A two-year budget deal in the USA coupled with growing global instability could see defence revenues jump by 2.7% in 2016, breaking a five-year decline, according to forecasters at Deloitte.
The sombre security outlook is driving governments worldwide to beef up their militaries, with forecasters noting an increase in demand for munitions and light attack and surveillance aircraft from aerospace manufacturers.
The turnaround is driven partly by a $13 billion uptick in US military spending, with Congress approving more than $570 billion for the Department of Defense (DOD) for fiscal 2016.

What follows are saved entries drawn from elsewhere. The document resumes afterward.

Computed values

the study of a defect in HSE06 (on r2SCAN's structures) run on SnHfBa2O6 (space group Fm-3m), fluorine at the oxygen position finished: HSE06 donor transition level of the dopant below the conduction-band minimum = 1.30 eV, defect acceptor charge transition level (CTL) relative to EV from the HSE06 hybrid functional = 4.52 eV, HSE06 energy separation between the deepest defect level and the nearest band edge = 1.30 eV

Simulation summary

Lu2Br5 [P2_1/m, No. 11], uniaxial strain ε = -1.5% along [010] / rVV10 / volume 28.5 Å3/atom
BaCaMg4As4 [Cmmm, No. 65] / r²SCAN / volume 24.6 Å3/atom
R-diniobium pentoxide, biaxially strained by +1.5% in the (100) plane / PET-MAD-S 1.6 (machine-learned potential) / volume 14.3 Å3/atom; vs measured: unstrained Nb2O5 (C2/m): volume = 14.64 Å³/atom (diffraction)
WNb3C2N2 [P3m1] / GGA-PBEsol / volume 10.7 Å3/atom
DFT results

β-MoNi<sub>4</sub>, +0.75% [110] uniaxial strain by DFT (r2SCAN) → density of states within about 0.2 eV of the Fermi level 0.972 states/eV per atom, energy relative to the unstrained cell 0.366 meV/atom, uniaxial stress, positive in tension 1.600 GPa
Ca3Ag2In (space group P4/mmm) by HISS (remark: doubtful) → density of states within about 0.2 eV of the Fermi level 0.554 states/eV per atom
ZrIr2Co (space group P4/mmm), -1.2% biaxial strain in the (100) plane by hybrid DFT (HSE06) → density of states within about 0.2 eV of the Fermi level 0.461 states/eV per atom, mean Fermi velocity 5.989 10⁵ m/s, energy relative to the unstrained cell 6.001 meV/atom, mean in-plane stress, positive in tension -5.764 GPa
VPt (space group P4/mmm) by mTASK → density of states within about 0.2 eV of the Fermi level 0.522 states/eV per atom, mean Fermi velocity 5.680 10⁵ m/s
CuZrN2 (space group P3m1) by WC → density of states within about 0.2 eV of the Fermi level 0.952 states/eV per atom, mean Fermi velocity 2.383 10⁵ m/s
Pt6GeSi2 (space group Fmmm), +1.6% biaxial strain in the (001) plane by DFT (r2SCAN) → density of states within about 0.2 eV of the Fermi level 0.250 states/eV per atom, mean in-plane stress, positive in tension 6.444 GPa
ZrSnSe<sub>4</sub> (space group No. 10), same cell size and shape as ZrTiSe<sub>4</sub> by vdW-DF → density of states within about 0.2 eV of the Fermi level 0.221 states/eV per atom
Sc<sub>3</sub>AlO (space group No. 221), +1.5% (111) biaxial strain by DFT (PBEsol) → density of states within about 0.2 eV of the Fermi level 0.664 states/eV per atom, energy relative to the unstrained cell 4.969 meV/atom, mean in-plane stress, positive in tension 3.281 GPa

The United Arab Emirates, Saudi Arabia, India, South Korea, Japan, India, China and Russia are also driving growth by investing in next-generation military equipment, according to Deloitte’s 2016 global aerospace and defence outlook, published this week.
America accounts for 34% of approximately $1.7 trillion in defence spending in 2014 – the most recent year for which there are accurate figures. Coming in second place is China ($216.4 billion), followed by Russia ($85.5 billion), Saudi Arabia ($80.8 billion), France ($62.3 billion) and UK ($60.5 billion).
US defence firms secured $46.6 billion in foreign military sales in fiscal 2015, up by 118% compared to fiscal 2010. This record level comes despite complaints of a sluggish government approvals process, which has some firms worried about missing out on major arms deals.
On the innovation front, DOD spending on research and development has declined 21.1% over the past five years, while independent research declined 26.5%, Deloitte reports. But a spending turnaround could see this trend reverse.